> _Problem to solve_: Your output should be the line with "ScAu4 (space group" and all following lines of the data below, through the end, repeated exactly.

> _Exercise material_:

First-principles data

tetragonal Ba₂CoSi₂O₇ by r2SCAN+U (remark: without LO-TO splitting) -> highest zone-center phonon 986 cm⁻¹
As₂S₃O₁₂ (space group P2₁/c, #14) by r2SCAN+rVV10 (remark: without LO-TO splitting) -> highest zone-center phonon 1388 cm⁻¹
Ho₂OSeF₂ (space group P6₃/m, #176) by DFT (r2SCAN) (remark: without LO-TO splitting) -> highest zone-center phonon 555 cm⁻¹
Cu₂SiSe₃ (space group Cc, #9) by DFT (r2SCAN) (remark: without LO-TO splitting) -> highest zone-center phonon 429 cm⁻¹
ScTaSbO₆ (space group P4₂nm, #102) by DFT (r2SCAN) (remark: has imaginary modes; without LO-TO splitting) -> highest zone-center phonon 766 cm⁻¹
NbVS₄ (space group Cmm2, #35) by r2SCAN+rVV10 (remark: has imaginary modes; without LO-TO splitting) -> highest zone-center phonon 406 cm⁻¹
Rb₃Sn₂(SO₄)₂Cl₃ (space group C2/m, #12) by DFT (r2SCAN) (remark: without LO-TO splitting) -> highest zone-center phonon 1241 cm⁻¹
Cu₂Al₂TeS₃ (space group C2, #5) by DFT (r2SCAN) (remark: without LO-TO splitting) -> highest zone-center phonon 426 cm⁻¹
ScAu4 (space group I4/m) by DFT (r2SCAN) (remark: without LO-TO splitting) -> highest zone-center phonon 213 cm⁻¹
wurtzite LiI by r2SCAN+rVV10 (remark: without LO-TO splitting) -> highest zone-center phonon 315 cm⁻¹; vs observed: LiI (Fm-3m): highest zone-centre phonon 144 cm⁻¹ (film, far-infrared transmission)
Ti₂V₂O₇ (space group C2/m, #12) by r2SCAN+U (remark: has imaginary modes; without LO-TO splitting) -> highest zone-center phonon 913 cm⁻¹
BaGa₂As₂ (space group P2₁/c, #14) by r2SCAN+rVV10 (remark: without LO-TO splitting) -> highest zone-center phonon 257 cm⁻¹
ordered Mg₀.₅Zn₀.₅O (space group I4̄2d, #122) by DFT (r2SCAN) (remark: without LO-TO splitting) -> highest zone-center phonon 553 cm⁻¹
Rb₂Ti₄O₉ (space group C2/m, #12) by DFT (r2SCAN) (remark: without LO-TO splitting) -> highest zone-center phonon 914 cm⁻¹
Na₂CeCdO₄ (space group P2/m, #10) by DFT (r2SCAN) (remark: without LO-TO splitting) -> highest zone-center phonon 518 cm⁻¹
PbPdO2 (space group Imma) by DFT (r2SCAN) (remark: without LO-TO splitting) -> highest zone-center phonon 553 cm⁻¹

> _Result_:
ScAu4 (space group I4/m) by DFT (r2SCAN) (remark: without LO-TO splitting) -> highest zone-center phonon 213 cm⁻¹
wurtzite LiI by r2SCAN+rVV10 (remark: without LO-TO splitting) -> highest zone-center phonon 315 cm⁻¹; vs observed: LiI (Fm-3m): highest zone-centre phonon 144 cm⁻¹ (film, far-infrared transmission)
Ti₂V₂O₇ (space group C2/m, #12) by r2SCAN+U (remark: has imaginary modes; without LO-TO splitting) -> highest zone-center phonon 913 cm⁻¹
BaGa₂As₂ (space group P2₁/c, #14) by r2SCAN+rVV10 (remark: without LO-TO splitting) -> highest zone-center phonon 257 cm⁻¹
ordered Mg₀.₅Zn₀.₅O (space group I4̄2d, #122) by DFT (r2SCAN) (remark: without LO-TO splitting) -> highest zone-center phonon 553 cm⁻¹
Rb₂Ti₄O₉ (space group C2/m, #12) by DFT (r2SCAN) (remark: without LO-TO splitting) -> highest zone-center phonon 914 cm⁻¹
Na₂CeCdO₄ (space group P2/m, #10) by DFT (r2SCAN) (remark: without LO-TO splitting) -> highest zone-center phonon 518 cm⁻¹
PbPdO2 (space group Imma) by DFT (r2SCAN) (remark: without LO-TO splitting) -> highest zone-center phonon 553 cm⁻¹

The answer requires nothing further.